In fairness to those who say “we live in a republic, not a democracy,” what they usually have in mind, I think, is that there are limits to democracy. That’s why we say we live in a “liberal democracy,” because it is entirely possible to live in an illiberal democracy. One time-honored path to illiberal democracy is populism, because populism takes the logic and language of democracy and twists it toward the zero sum advantage of a single faction which claims to be the sole legitimate faction of “the people.”

Trump is no Hitler—Hitler could have repealed Obamacare—but Trump’s election is obviously a good example of the dangers of populism. And one of democracy’s greatest weaknesses is its difficulty in dealing with populism because populism is so closely related to democracy.

The Founders understood this, which is why they wanted a republic that was designed to filter and check populist passion when necessary. That’s why we have institutions and mechanisms that are supposed to ensure the survival of liberty and liberalism when populist passions are empowered by democratic majorities. The notion that one person can be evil, idiotic, ignorant, or irrationally angry, but a million people can’t, strikes me as logically absurd.

My conservative attachment to those institutions—most obviously the Bill of Rights—doesn’t make me anti-democratic. It makes me committed to the things that work to ensure the survival of both democracy and individual liberty over time.

Think about it this way: I want the parties to be stronger. I think it’s madness that we are the only advanced democracy in the world where the parties can’t pick their own candidates. Democratic societies depend on undemocratic institutions. We all can see this when talking about businesses, newspapers, or platoons of Marines. Putting everything up for a vote is no way to run a car wash, a journalistic enterprise, or a political party.
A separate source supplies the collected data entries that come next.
First-principles data

Calculations on HfTaC [P3m1, no. 156] with r2SCAN meta-GGA yield an energy of formation of -0.68 eV per atom.

Calculations on P63/mmc Cr2AlC(0001) on F-43m AlSb(111)B, fit 2 with r2SCAN+rVV10 (remark: this method failed a lab check: work of separation) yield a work of separation of 3.56 J/m².

With r2SCAN+rVV10, we obtain for CaGaGeN3 [Cc] (partner: Ag(001)) a work of adhesion to Ag(001) by r2SCAN+rVV10 of 1.32 J/m², a wetting ratio with Ag(001) by r2SCAN+rVV10 of 0.52 and an energy of the interface with Ag(001) by r2SCAN+rVV10 of 1.63 J/m².

Calculations on Si0.25Ge0.75/Si on Si0.75Ge0.25(001) with HSE06 with spin–orbit coupling yield an electron barrier from the first layer into the second of -0.428 eV, a hole barrier from the first layer into the second of 0.661 eV, a calculated first layer's gap of 0.728 eV and a calculated second layer's gap of 0.961 eV.

With r2SCAN+rVV10 with HSE06 band edges, we obtain for Fm-3m Ar(100) on Fm-3m LiF(100) a valence offset (film less substrate) of -1.54 eV and a conduction offset (film less substrate) of -2.98 eV.

Calculations on the Al0.125Ga0.875As/In0.125Ga0.875As0.6875P0.3125 interface, strained to GaAs (001) with HSE06 with spin–orbit coupling yield an electron barrier from the first layer into the second of -0.0369 eV, a hole barrier from the first layer into the second of 0.0372 eV, a calculated first layer's gap of 1.44 eV and a calculated second layer's gap of 1.44 eV.

Calculations on Zn8TeSe2S5 [I-4] with r2SCAN meta-GGA yield a net moment of 0.00 μB per atom.

Calculations on the β-Al0.25In0.25Ga1.5O3/β-Al1.5In0.25Ga0.25O3 interface, strained to β-Al1.5In0.25Ga0.25O3 (010) with a dielectric-dependent hybrid with spin–orbit coupling yield an electron barrier from the first layer into the second of 1.02 eV, a calculated first layer's gap of 5.08 eV and a calculated second layer's gap of 6.36 eV.

Calculations on GeI2 on MoO3 with r2SCAN+rVV10 with HSE06 band edges (remark: unreliable, as it has next to no gap) yield an electron barrier from the lower sheet into the upper of 1.96 eV.

Calculations on Pm-3m HoRh(100) on P42/mnm GeO2(100) with r2SCAN+rVV10 (remark: this method failed a lab check: work of separation) yield a work of separation of 3.93 J/m².

With r2SCAN+rVV10, we obtain for a discandium carbide (0001) (P-3m1)/gallium nitride (11-20) (P63mc) junction, fit 2 (remark: this method failed a lab check: work of separation) a work of separation of 3.10 J/m².

With r2SCAN+rVV10, we obtain for a titanium monoxide (20-1) (C2/m)/cadmium selenide (110) (F-43m) junction (remark: this method failed a lab check: work of separation) a work of separation of 1.41 J/m².

With r2SCAN+rVV10 with HSE06 band edges, we obtain for R-3m CaCN2(01-12) on Pn-3m SiC2N4(110) a valence offset (film less substrate) of 0.990 eV and a conduction offset (film less substrate) of 0.281 eV.

Calculations on NbTi on amorphous ZrO2 with r2SCAN meta-GGA (remark: a learned potential made the glass; this method failed a lab check: effective work function on HfO₂) yield an effective work function of 3.88 eV.

Calculations on hafnium oxide (100) (P42/nmc) grown on indium phosphide (110) (F-43m) with r2SCAN+rVV10 with HSE06 band edges yield a valence offset (film less substrate) of -2.95 eV and a conduction offset (film less substrate) of 1.97 eV.

With HSE06 with spin–orbit coupling, we obtain for the In0.125Ga0.875As0.125Sb0.875/AlAs0.375Sb0.625 interface, strained to GaSb (001) an electron barrier from the first layer into the second of 0.394 eV, a hole barrier from the first layer into the second of 0.529 eV, a calculated first layer's gap of 0.404 eV and a calculated second layer's gap of 1.33 eV.

Calculations on ScTi14Re5OsB18 [Amm2, no. 38] with r2SCAN meta-GGA yield a shear modulus of 190 GPa and a Young's modulus of 457 GPa.

With r2SCAN+rVV10, we obtain for R-3m PtCoO2(01-12) on R-3m CuAlO2(01-12) (remark: this method failed a lab check: work of separation) a work of separation of 3.04 J/m².

With r2SCAN+rVV10, we obtain for a cadmium chloride (0001) (R-3m)/gallium nitride (110) (F-43m) junction, fit 4 a work of separation of 0.297 J/m², a shortest distance across of 2.98 Å and an interface dipole of -0.481 eV.

With r2SCAN+rVV10, we obtain for a chromium(110) (Im-3m)/tungsten carbide (10-10) (P-6m2) junction a work of separation of 5.77 J/m², a shortest distance across of 1.89 Å and a contact potential of -0.742 eV.

Calculations on P63/mmc BN(0001) on P312 SrGeTeO6(0001) with r2SCAN+rVV10 yield a work of separation of 0.359 J/m², a shortest distance across of 2.97 Å and an interface dipole of 0.243 eV.

Calculations on CsCl-type NiBe with r2SCAN meta-GGA yield a shear modulus of 70 GPa and a Young's modulus of 188 GPa. In experiments on it, the Young's modulus is 186 GPa (B2).

Calculations on monolayer antimonene on Ru(0001) with r2SCAN+rVV10 yield a unrelaxed work of separation of 1.90 J/m², a spacing of 2.41 Å, a work function of the contact of 5.12 eV and a change of vacuum level on adding the sheet of -0.690 eV.

Calculations on a dimolybdenum boride (001) (I4/mcm)/terbium nitride (100) (Fm-3m) junction with r2SCAN+rVV10 (remark: this method failed a lab check: work of separation) yield a work of separation of 2.54 J/m².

Making the parties outsource the ability to pick candidates to primaries that can be swamped by populists exercising their democratic will did expand democracy in one sense, but it threatened democracy in a deeper sense. Bernie Sanders almost succeeded in marshalling left-wing populism to take over the Democratic Party. Donald Trump succeeded in marshalling right-wing populism to take over the Republican Party. And as a result, to the extent the GOP is “anti-democracy,” the blame lies with populism, not conservatism.

If I had my druthers, I’d sharply curtail democracy in this country by abolishing primaries. I’m sure many people would call me “undemocratic” for saying so. My response is simple: “You’re wrong.” But even if you could convince me that abolishing primaries was meaningfully undemocratic—it’s easy to see the argument—my response would be equally simple: “So be it, democracy isn’t the answer to everything.”